### Aim of the task
Use the MySQL bug comments to answer these short questions.
(a) What error code does the first comment give?
(b) From what kind of table does the SP select data?
(c) On which operating system is MysqlServer installed?

### Text segment
= Beginning of Section =

I experienced the same error (i.e. Got an error writing communication packets, Error_code: 1160) with MySQL 5.6.16 x64 (which is a later version than what you said has the bug fix) when executing stored procedures and functions from the command line or from running a .bat files. The SP selects data from a federated table and I suspect that my temporary nightly export/dump of the database is failing for the same reason. I plan to attach to this bug all the related files right after I post this comment. Can you please reopen this bug and fix it? Thanks!
[4 Apr 2014 22:26]
Douglas Chadwick Jr.
Attachment with more info on our bug has been attached for the developers to see. Thanks!
[4 Apr 2014 22:29]
Douglas Chadwick Jr.
For my bug, MysqlServer is installed on Windows 2008 R2
[4 Apr 2014 22:37]
Douglas Chadwick Jr.

= End of Section =

### Information provided
= Beginning of Section =

Estimates for ideal, clean interfaces

Crystal; Method; Remark; Ideal work of separation [J m⁻²]
Cccm SrGa2Te4 (110) covered by Pnma YCuS2 (001); surrogate r2SCAN+rVV10; -; 0.46
Pm-3m HfIr3 (100) covered by Pnma Cr3C2 (001); surrogate r2SCAN+rVV10; -; 6.36
Cr(110) on MoB2(10−14) (rhombohedral MoB2 structure); surrogate r2SCAN+rVV10; this method has passed no lab check, and failed one on pairs that react; 4.37
F-43m AgI (110) covered by Pm-3m TiRu (100); surrogate r2SCAN+rVV10; this method failed a lab check: work of separation; 1.7
Fm-3m Ir(100) on Pm-3m TbHg(100); surrogate r2SCAN+rVV10; -; 4.85
P3121 Te (10-10) covered by Immm K2PtS2 (001); surrogate r2SCAN+rVV10; -; 0.34
R-3m NaHoS2 (0001) covered by C2/m Ni3Sn4 (20-1); surrogate r2SCAN+rVV10; this method failed a lab check: work of separation; 0.73
C2/m Nb6C5 (110) covered by R-3m Pt2Te3 (0001); surrogate r2SCAN+rVV10; -; 1.7
Pm-3m TiRu (100) covered by Pa-3 PdAs2 (100); surrogate r2SCAN+rVV10; -; 3.51
F-43m InP (111)A covered by I4/mcm CuAl2 (110); surrogate r2SCAN+rVV10; this method failed a lab check: work of separation; 1.69
I4/mmm NbPd3(112) on R-3c InBO3(10-11); surrogate r2SCAN+rVV10; this method failed a lab check: work of separation; 2.06
Pm-3m HoTl (110) covered by Pm-3m ZrRh3 (100); surrogate r2SCAN+rVV10; -; 3.93
F-43m BeS(110) on Fm-3m Na2Se(110); surrogate r2SCAN+rVV10; -; 0.61
I4/mcm Ta2Ni(110) on Pmmn Ag3Sn(001); surrogate r2SCAN+rVV10; -; 3.28
Pmmn TaNi3 (001) covered by P6/mmm CoSn (10-10); surrogate r2SCAN+rVV10; -; 4.08
P213 RuGe (110) covered by Pm-3m LaSn3 (100); surrogate r2SCAN+rVV10; this method failed a lab check: work of separation; 2.13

Estimated by a model fitted to DFT

Formula; Space group; System; Method; Result
HfO2; Pca21; yttrium hopping via vacancies, polar orthorhombic, on Hf's site, paired with a vacancy of Hf, charge -5; estimated r2SCAN; migration energy 2.86 eV
WC-type TaN; -; vacancy-assisted Sb on N sites (with V_N); ML-r2SCAN; diffusion barrier 5.31 eV
YF3; Pnma; interstitially diffusing Zr with charge +4, orthorhombic; ML-r2SCAN; kinetic barrier to long-range diffusion 2.29 eV
rutile GeO2; -; -1 state of interstitial B; ML-estimated r2SCAN; long-range migration barrier 1.61 eV
Y2O3; Ia-3; As migration by the vacancy mechanism, bixbyite, on O's site, paired with a vacancy of O, charge +3; estimated r2SCAN; long-range migration barrier 1.97 eV
LaAlO3; R-3c; migration of interstitial N, rhombohedral, charge -3; ML-predicted r2SCAN; activation energy for migration 1.76 eV
Al2O3; R-3c; Na on Al moving with a neighbouring V_Al, q = -5, corundum; ML-estimated HSE06; migration energy 2.42 eV
zinc-blende BAs; -; Pd_i in charge state 0; ML-predicted r2SCAN; rate-limiting migration barrier 1.09 eV
LiTaO3; R3c; manganese migration by the interstitial mechanism, rhombohedral, charge +1; ML-HSE06; migration barrier 1.2 eV
Si2N2O; Cmc21; interstitially diffusing Al in charge state 0, orthorhombic; ML-estimated HSE06; energy barrier for diffusion (excluding formation) 0.7 eV
cuprite Cu2O; -; Ge interstitial carrying total charge 0; ML-predicted HSE06; migration barrier 0.57 eV
BeO; P63mc; La_Be–V_Be complex, q = -1, wurtzite; estimated HSE06; migration energy 2.71 eV
Ge; Fd-3m; C atom at an interstitial site with charge -2, diamond-cubic; surrogate r2SCAN; kinetic barrier to long-range diffusion 0.61 eV
SiC; F-43m; Lu_Si with a neighbouring V_Si, q = +3, 3C; ML-predicted HSE06; migration enthalpy 5.4 eV
bixbyite Sc2O3; -; interstitial Co atoms in charge state 0; surrogate HSE06; migration barrier 0.74 eV
SnO2; P42/mnm; As_O–V_O pair carrying total charge +1, rutile; surrogate HSE06; rate-limiting migration barrier 2.52 eV
SnO; -; interstitially diffusing Br carrying total charge +1, tetragonal; ML-predicted r2SCAN; activation energy for migration 0.8 eV
Mo; Im-3m; I on Mo moving with a neighbouring V_Mo, bcc; estimated r2SCAN; migration barrier 1.67 eV
zinc-blende ZnTe; -; interstitial Cu in the +2 charge state; estimated HSE06; migration barrier 0.37 eV
tetragonal SrTiO3; -; mobile interstitial F, q = -1; ML-predicted HSE06; activation energy for migration 0.98 eV
ZnO; P63mc; Si_Zn with a neighbouring V_Zn carrying total charge -2, wurtzite; ML-predicted r2SCAN; migration barrier 2.11 eV
GaAs; F-43m; Fe migration by the vacancy mechanism, zinc-blende, on Ga's site, paired with a vacancy of Ga, charge -3; ML-estimated r2SCAN; long-range migration barrier 1.91 eV
ZnSe; F-43m; Ru migration by the interstitial mechanism, zinc-blende, charge 0; ML-r2SCAN; energy barrier for diffusion (excluding formation) 0.89 eV
zinc-blende GaP; -; Sr interstitial in the +2 charge state; estimated HSE06; diffusion barrier 1.53 eV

Surrogate-model predictions

- cuprite Cu2O, interstitial Cr diffusion, 1+ charge state: ML-estimated r2SCAN meta-GGA migration barrier 0.34 eV
- InP, interstitial Pt diffusion, 2+ charge state: ML-r2SCAN meta-GGA migration barrier 1.08 eV
- diamond-cubic C, interstitial Cr diffusion, 2+ charge state: surrogate r2SCAN meta-GGA migration barrier 2.38 eV
- fluorite-type CaF2, vacancy-mediated Zr diffusion on the Ca sublattice, neutral charge state: estimated r2SCAN meta-GGA migration barrier 2.79 eV
- ordered ferroelectric Hf0.5Zr0.5O2, interstitial I diffusion, 1- charge state: ML-estimated r2SCAN meta-GGA migration barrier 1.04 eV
- MgO, vacancy-mediated Te diffusion on the O sublattice, 1+ charge state: ML-estimated HSE06 hybrid DFT migration barrier 4.25 eV
- α-quartz GeO2, interstitial vanadium diffusion, 3+ charge state: surrogate HSE06 hybrid DFT migration barrier 0.86 eV
- ZnSe, vacancy-mediated S diffusion on the Se sublattice, neutral charge state: estimated r2SCAN meta-GGA migration barrier 2.2 eV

Calculated results with some random noise added

When a defect pair of a gallium-on-hafnium substitution and a nitrogen-on-oxygen substitution (Ga(Hf)–N(O)) in monoclinic ordered Hf0.5Zr0.5O2 in Pc (alloy with ordered site occupancy) is calculated with approximate HSE06 hybrid DFT, the double donor level (2+/+) below E_c is 2.92 eV.

We ran approximate HSE06 hybrid DFT on a defect pair of a fluorine-on-oxygen substitution and an oxygen vacancy (F(O)–V(O)) in tetragonal germanium dioxide and found that its transition level (3+/+) below E_c is 1.36 eV.

We ran approximate HSE06 hybrid DFT on a defect pair of an aluminum-on-silicon substitution and a boron-on-silicon substitution (Al(Si)–B(Si)) in sinoite (disilicon dinitride oxide) and found that its donor level (+/0) below E_c is 6.21 eV.

When a gallium–phosphorus divacancy (V(Ga)–V(P)) in zinc-blende gallium phosphide in F-43m is calculated with approximate HSE06 hybrid DFT, the transition level (0/2-) below E_c is 1.12 eV.

We ran approximate HSE06 hybrid DFT on Cl on O's site next to Si on Zr's site in monoclinic ZrO2 in P21/c (remark: Cl_O–Si_Zr(+5) can rearrange into a lower defect; Cl_O–Si_Zr(+5) may not be converged; the host may rearrange around Cl_O–Si_Zr(+3); the host may rearrange around Cl_O–Si_Zr(+5)) and found that its transition level (5+/3+) below E_c is 5.02 eV.

When a defect pair of a fluorine-on-carbon substitution and a vanadium-on-silicon substitution in 4H-silicon carbide is calculated with approximate HSE06 hybrid DFT, the acceptor level (0/-) below E_c is 0.69 eV.

We ran approximate HSE06 hybrid DFT on a defect pair of a carbon-on-aluminum substitution and a magnesium-on-aluminum substitution (C(Al)–Mg(Al)) in alpha-alumina and found that its acceptor level (0/-) below E_c is 3.21 eV.

When a defect pair of a beryllium-on-boron substitution and a silicon-on-boron substitution (Be(B)–Si(B)) in h-boron nitride is calculated with approximate HSE06 hybrid DFT (remark: Be_B–Si_B(-2) may not be converged), the transition level (0/2-) below E_c is 1.23 eV.

We ran approximate HSE06 hybrid DFT on a defect pair of a scandium-on-hafnium substitution and an oxygen vacancy (Sc(Hf)–V(O)) in ferroelectric orthorhombic hafnium oxide and found that its double donor level (2+/+) below E_c is 5.58 eV.

We ran approximate HSE06 hybrid DFT on a defect pair of a tin-on-silicon substitution and an interstitial hydrogen atom (Sn(Si)–H(i)) in alpha-quartz silica in P3_221 and found that its acceptor level (0/-) below E_c is 3.42 eV.

When a vacancy of Cu next to a vacancy of O in Cu2O in Pn-3m is calculated with approximate HSE06 hybrid DFT, the acceptor level (0/-) below E_c is 1.72 eV.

= End of Section =

### Result of the exercise
(a) 1160
(b) A federated table
(c) Windows 2008 R2